New plan

So I’ve found things tough the last few months. My Fitness Pal showed me this week that it’s been 6 months since I was at my lightest weight (in my new journey to fitness). Since then I have put on a few pounds and basically plateaued. 

I think this is mostly cause I got too comfy. My training is going well and my fitness level have increased. My recover times are better and I can do more reps at higher weights but my weight and body fat haven’t really changed. At least my waist measurement hasn’t. I feel like my arms are slimmer and I can see my collar bones again so the fat is moving. It’s just sticking round my tummy and not burning off completely. 

This is I know down to food. I think I got so excited with the changes in my body after the first stone and a bit that I got complacent. I got pleased with myself and thought I was nearly there. I took a long (for me) look in the mirror recently and there is still a long way to go until I’m happy with what I see. 
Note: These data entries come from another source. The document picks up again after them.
Formula; Symmetry; System; Method; Result
HgIn2Te2; Ibam, no. 72; (010) face; an ML model of the study of adsorption in HSE06 (starting from r²SCAN's structures); adsorption energy E_ads of Cl at the HSE06 level -0.05 eV
ordered Sr0.5Ca0.5Y; P4mm, no. 99; (110) face; ML-RPBE; RPBE adsorption energy of N -2.40 eV
ordered Ba0.5Sr0.5Co2O4; P2_1, no. 4; (001) face; an ML model of the study of adsorption in HSE06 (starting from r²SCAN+rVV10's structures); CO adsorption energy (HSE06) -0.58 eV
La2RuSi; R3m, no. 160; (11-20) face; ML-RPBE; RPBE adsorption energy of N -1.62 eV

# Neural-network predictions for real and hypothetical materials (not calculations)

| compound | symmetry | case | functional | remark | result |
|---|---|---|---|---|---|
| melt-quenched amorphous Ga-Te-Ta-O (cation ratio Ga:Te:Ta = 46:27:27) | - | - | ML-r²SCAN+rVV10 | a learned potential made the glass | Young's modulus (Y) 72 GPa |
| Sc2GaSnGe2 | Pmmm | - | ML-r²SCAN | - | formation energy from the elements -0.5 eV atom⁻¹ |
| Mn3F | P63/mmc | - | ML-r²SCAN | - | shear modulus G 39 GPa |
| Ge3AsTe6 | P21/m | (20-3)-oriented surface | ML-r²SCAN+rVV10 | - | surface energy per unit area 0.3 J m⁻² |
| Ge3W2O12 | R-3c | Er-on-W substitution, at the defect's most favorable μ limit | ML-r²SCAN with HSE06 band edges | further charges may be stable | ΔHf (EF = E_VBM + Eg/2) 5.2 eV |
| barium magnesium disilicate | C2/c | P-on-Si substitution, at the defect's most favorable μ limit | ML-r²SCAN with HSE06 band edges | further charges may be stable | ΔHf (EF = E_VBM + Eg/2) -0.2 eV |
| amorphous Fe90Nb10 oxide | - | - | ML-r²SCAN with HSE06's shift | a learned potential made the glass; this method failed a lab check | estimated Tauc-plot optical bandgap 3.9 eV |
| melt-quenched amorphous Al5AsSe4 | - | - | ML-r²SCAN+rVV10 | a learned potential made the glass | formation energy per atom (E_form) -0.7 eV atom⁻¹ |
| GaAs/GaP heterojunction on a (001) GaAs substrate | - | - | ML-HSE06 + SOC | this method failed a lab check | hole barrier from GaAs into GaP 0.3 eV |
| Na16Ta2ON8 | Cm | - | ML-r²SCAN | without LO-TO splitting | highest-frequency Γ mode without LO–TO splitting 813 cm^-1 |
| Sr2MgPd2B2 | P21/m | (001)-oriented surface | ML-r²SCAN | - | electron work function 2.9 eV |
| film of Li2CN2(213) on CoGa(110) | - | - | ML-r²SCAN+rVV10 | this method failed a lab check | W_sep 0.8 J m⁻² |
| NbAl3/AlGaSb2(110) interface | - | - | ML-r²SCAN | - | interfacial energy σ 1.4 J m⁻² |
| zinc gallium selenide | I-4 | (103)-oriented surface | ML-r²SCAN | - | surface energy per unit area 0.6 J m⁻² |
| a-SiO2/(Ga,Nb)Ox/a-HfO2 (interlayer with Ga:Nb = 50:50 and 10.9×10¹⁴ cations cm⁻²) | - | - | ML-r²SCAN | a learned potential made the glass; this method failed a lab check; the HfO2 is largely crystalline | ΔVT 0.00 V |
| Be2PdO3 | P42/mmc | (100)-oriented surface | ML-r²SCAN | - | ionization potential 5.5 eV |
Machine-learning estimates for possibly hypothetical materials (not simulated directly)

PbBi2F8 (C2/m) was studied in ML-r²SCAN, where its CBM effective mass equals 1.2 mₑ.
Pb3Al2MoO8 (I-4m2) was studied in ML-r²SCAN+U, where its CBM effective mass equals 0.9 mₑ.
Values estimated by a neural network for real and hypothetical materials (not simulated directly):

When a Mg (0001)/tugarinovite-structured WO2 (111) stack is calculated with ML-r2SCAN+rVV10 (remark: this method failed a lab check), the interfacial cleavage energy is 1.6 J/m^2.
Estimates, from a fitted model

# ML-estimated highest zone-center phonon frequency [meV]; ML-estimated bulk modulus [GPa]; ML-estimated Young's modulus [GPa]; ML-estimated formation enthalpy [eV/at.]; ML-estimated Debye temperature [K]
EuC₈: 192 124 231 -0.10 496
GaTbNaH₇: 224 36.5 60 -0.27 374
MnRb3Cl7: 42.2 13.6 16.4 -1.74 161
Sr₂Fe₀.₉Ni₀.₁TeO₆: 94.2 154 165 -2.33 439
Ca₀.₀₃Sr₂Fe₀.₄₇Te₀.₉₄Ni₀.₄₇O₆: 94.0 144 148 -2.31 418
TaB₁₂: 137 254 464 -0.16 861
Zn6C3N7: 222 81 83 -0.12 357
RbRuC2: 222 40.3 51 0.16 218
PCl₂F₁₁: 121 10.3 15.0 -1.46 191
Sn₂TiSr₃O₉: 96.6 159 231 -2.87 517
CdSe0.31Te0.69: 21.7 45.4 40.7 -0.57 166
KFeCr₂O₈: 117 32.2 49.1 -1.79 323
MnMg₂H₆: 230 66 134 -0.27 683
NaInC4O4: 236 39.0 38.7 -0.96 296
K₂SbAsO₆: 108 53 76 -1.85 366
NaC₈: 197 99 180 0.04 604
Ga4Gd2S9: 49.4 60 72 -1.41 293
K2BiPdI9: 23.8 12.5 13.5 -0.71 102
K₀.₃Rb₂.₇SiNO₃F₆: 168 21.7 26.6 -2.49 232
RuNaO₄: 105 24.7 30.7 -1.13 251
Co₃Si₂: 55.0 202 252 -0.44 538
Rb2NaGaP2: 41.6 26.3 37.5 -0.59 232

Properties predicted by machine learning for materials that may not exist (not calculations)

| Compound | Functional | Remark | Unrelaxed W_sep [J/m2] |
|---|---|---|---|
| largely disordered Lu3Nb in contact with a-HfSiO4, with 4.5 O/nm² at the interface | ML-r2SCAN meta-GGA | a learned potential made the glass | 3.4 |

So I need a new plan. My workouts are good although I may try to add one or two more short ones during the week. But they are good to haves rather than musts. The three must do workouts are my two sessions with Rash and my weekend HIIT. I’d like to do more yoga or ab work and lots more stretching but I’ll build this up over time. The main thing I need to concentrate on is food. I aim for 1400 a day but I only really maintain that 4-5 days a week. The weekends have been lax and honestly sometimes I have no idea how much I eat. Mindless snacking is bad!! It’s these habits I’m going to address first. I know being super strict with myself won’t work. I will rebel and ultimately binge in defiance (illogical I know and I’m working on it). But I find reasoning with myself works better. Being more mindful in my eating and justifying snacks – why do I want to eat this I’m not really hungry? That kinda thing. 
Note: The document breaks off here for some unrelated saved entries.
Output of a DFT surrogate for materials that may not exist:

[ML-r²SCAN] solid solution of nitrogen in copper at a temperature of 800 K: free energy of segregation to grain boundaries = -0.57 eV
[ML-r²SCAN] solid solution of carbon in molybdenum at a temperature of 650 K: free energy of segregation to grain boundaries = -2.25 eV
[ML-r²SCAN] solid solution of mercury in aluminum at a temperature of 700 K: free energy of segregation to grain boundaries = -0.42 eV
[ML-r²SCAN] solid solution of hafnium in aluminum at a temperature of 500 K: free energy of segregation to grain boundaries = -0.34 eV
[ML-r²SCAN] solid solution of tellurium in cobalt at a temperature of 550 K: free energy of segregation to grain boundaries = -0.86 eV
[ML-r²SCAN] solid solution of rhodium in tantalum at a temperature of 500 K: free energy of segregation to grain boundaries = -0.61 eV
[ML-r²SCAN] solid solution of lithium in copper at a temperature of 750 K: free energy of segregation to grain boundaries = -0.23 eV
[ML-r²SCAN] Ga in Cu at 800 K: free energy of segregation to grain boundaries = -0.22 eV
[ML-r²SCAN] solid solution of strontium in iridium at a temperature of 550 K: free energy of segregation to grain boundaries = -2.29 eV
[ML-r²SCAN] solid solution of tellurium in ruthenium at a temperature of 900 K: free energy of segregation to grain boundaries = -0.99 eV
[ML-r²SCAN] solid solution of nitrogen in platinum at a temperature of 700 K: free energy of segregation to grain boundaries = -0.35 eV
[ML-r²SCAN] Cd in Cu at 500 K: free energy of segregation to grain boundaries = -0.51 eV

Approximate values from a learned model for known or invented materials.

HfIrAs in F-43m, (100) surface | ML-DFT-r2SCAN | work function Φ: 3.98 eV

I also feel like a need a goal. In the past with running I always had something to train for usually a race. Now I’m just training for fun but I feel the motivation to drop weight is gone. Even the threat of the fallout from failing Nish’s challenge hasn’t been enough. So I need a happy goal to aim for. There are two good ones I think. My bodyscan voucher runs out in May so I need to go get scanned agin before that. I want to have improved since my last session so I need to work of fat loss. I’m also going on holiday in August. It’s just with family but will involve beach/swim wear. Although I’m no longer as self conscious as I used to be, I’m not currently that comfy with being in public in swim wear. At least not yet. I’m working on body confidence but fat loss or tone will help me I think. 
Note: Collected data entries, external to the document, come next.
Approximate values from a learned model (not first-principles results):

When Cu at an interstitial site in anti-Ruddlesden–Popper Ca4Bi2O is calculated with an ML model of the study of a defect (r²SCAN+rVV10, against HSE06's band edges) (remark: further charges may be stable), the defect formation energy E_f (E_F at midgap, most favorable chemical potentials) is 1.2 eV.
When a Br atom occupying a S lattice site in Ca2P2S6 (P2_1/c) (at the allowed chemical potentials that minimize its formation energy) is calculated with ML-r²SCAN with HSE06 band edges (remark: further charges may be stable), the formation energy for E_F in the middle of the band gap is 1.6 eV.
When As vacancy in RbEuAsSe3 (P21/c) (in the growth that favours it most) is calculated with ML-r²SCAN with HSE06 band edges (remark: further charges may be stable), the formation energy for E_F in the middle of the band gap is 0.9 eV.
We ran ML-r²SCAN with HSE06 band edges on a Ga atom occupying a La lattice site in La3BeAlS7 (lanthanum beryllium aluminum sulfide) (P6_3) (at the allowed chemical potentials that minimize its formation energy) (remark: further charges may be stable) and found that its formation energy for E_F in the middle of the band gap is 1.6 eV.
We ran ML-r²SCAN with HSE06 band edges on a missing Ge atom in La3KGeS7 (P6_3) (at the allowed chemical potentials that minimize its formation energy) (remark: further charges may be stable) and found that its formation energy for E_F in the middle of the band gap is 1.8 eV.
When Al at an interstitial site in Ga2SiSe (I-42d) is calculated with an ML model of the study of a defect (r²SCAN, against HSE06's band edges) (remark: further charges may be stable), the defect formation energy E_f (E_F at midgap, most favorable chemical potentials) is 3.2 eV.
When interstitial H in BiSb3Te6 (R-3m) is calculated with an ML model of the study of a defect (r²SCAN+rVV10, against HSE06's band edges) (remark: further charges may be stable), the defect formation energy E_f (E_F at midgap, most favorable chemical potentials) is 1.7 eV.
We ran an ML model of the study of a defect (r²SCAN+rVV10, against HSE06's band edges) on V on Ga's site in GaP (P63mc) (remark: further charges may be stable) and found that its defect formation energy E_f (E_F at midgap, most favorable chemical potentials) is 1.5 eV.
When F on S's site in Nd10S19 (P42/n) (in the growth that favours it most) is calculated with ML-r²SCAN with HSE06 band edges (remark: further charges may be stable), the formation energy for E_F in the middle of the band gap is 1.1 eV.
We ran ML-r²SCAN with HSE06 band edges on H at an interstitial site in Na2Ga2SiP4 (P-42_1m) (at the allowed chemical potentials that minimize its formation energy) (remark: further charges may be stable) and found that its formation energy for E_F in the middle of the band gap is 1.3 eV.
When Cl on Se's site in Bi2Se3 (Pnma) (in the growth that favours it most) is calculated with ML-r²SCAN+rVV10 with HSE06 band edges (remark: further charges may be stable), the formation energy for E_F in the middle of the band gap is -0.2 eV.
When a Sr atom occupying an Ag lattice site in LiAgCdAl2S5 (C222) is calculated with an ML model of the study of a defect (r²SCAN+rVV10, against HSE06's band edges) (remark: further charges may be stable), the defect formation energy E_f (E_F at midgap, most favorable chemical potentials) is 1.5 eV.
a-Ge$_{0.56}$Ta$_{0.21}$P$_{0.18}$Sn$_{0.05}$O$_{2.2}$ by ML-r²SCAN+rVV10 (remark: a learned potential made the glass) → density ρ 4.47 g/cm3
AgNi$_{2}$O$_{3}$ (P$\bar{3}$m1, #164) by ML-r²SCAN → intraband plasma frequency 2.35 eV
Ca$_{2}$SiSe$_{4}$ (Pnma, #62) by ML-r²SCAN+rVV10 → heat of formation -1.54 eV atom⁻¹
LiAgP$_{2}$S$_{6}$ (C2/m, #12), (010) facet by ML-RPBE → RPBE-calculated hydrogen adsorption energy ΔE_H* 0.84 eV
BaSr$_{2}$Te$_{3}$ (P$\bar{3}$m1, #164) by ML-r²SCAN and r²SCAN+rVV10 → ε$_{s}$ 10.6
Ir$_{2}$GeO$_{5}$ (Pnnm, #58) by ML-r²SCAN → heat of formation -1.02 eV atom⁻¹
ZnHf(AsO$_{4}$)$_{2}$ (C2/m, #12) by ML-HSE06 → estimated E$_{g}$ 4.87 eV
Zr$_{2}$S (Pnnm, #58), (100) facet by ML-r²SCAN+rVV10 → E$_{surf}$ 1.51 J/m2
Sc4V7C9 (Cm), (010) surface by ML-r²SCAN+rVV10 → E$_{surf}$ 2.27 J/m2
Bi$_{3}$SbS$_{6}$ (Pc, #7) by ML-r²SCAN → lattice contribution to the thermal conductivity at room temperature (directional average, single isotope per element, r2SCAN + BTE) 0.78 W/m·K
Te$_{16}$O$_{33}$ (P1, #1), (11$\bar{1}$) facet by ML-r²SCAN → E$_{surf}$ 0.40 J/m2
Ta2NbTl3O12 (P2/c), (010) surface by ML-r²SCAN → ionization potential 7.11 eV
γ-AgI(100)/trigonal SrZn$_{2}$P$_{2}$(0001) heterojunction by ML-r²SCAN+rVV10 with HSE06 band edges → VBM of AgI relative to SrZn$_{2}$P$_{2}$ -0.68 eV
KOs$_{3}$Ti$_{2}$Ta$_{2}$O$_{12}$ (P4/nmm, #129) by ML-r²SCAN, from the Fermi surface → mean intraband plasma frequency 1.79 eV
WSi$_{2}$N$_{4}$ monolayer supported on VSe$_{2}$ by ML-r²SCAN+rVV10 → energy per unit area to separate the interface into unrelaxed slabs 0.31 J/m2
LiFe2S3 (P21/m) by ML-r²SCAN and HSE06 → ion-clamped dielectric constant 6.33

I’m gonna aim for April and August then. For April I’d like to be down under 10st7 (that’s currently 8 pounds away) or maybe even under 10st (15-16pounds). I have about 10 weeks so the latter should be possible. For August I would like to hit my goal of somewhere around 9st7. I think that puts me in the healthy BMI/weight for my height bracket. I’m not overly fixed on the final number so I’ll see how I feel. But under 10st would be awesome. First I have to get back under 11st. Then I have to break through the previous record of 10st11. Hopefully by then I will have a new routine and it will all go fine. Wish me luck!!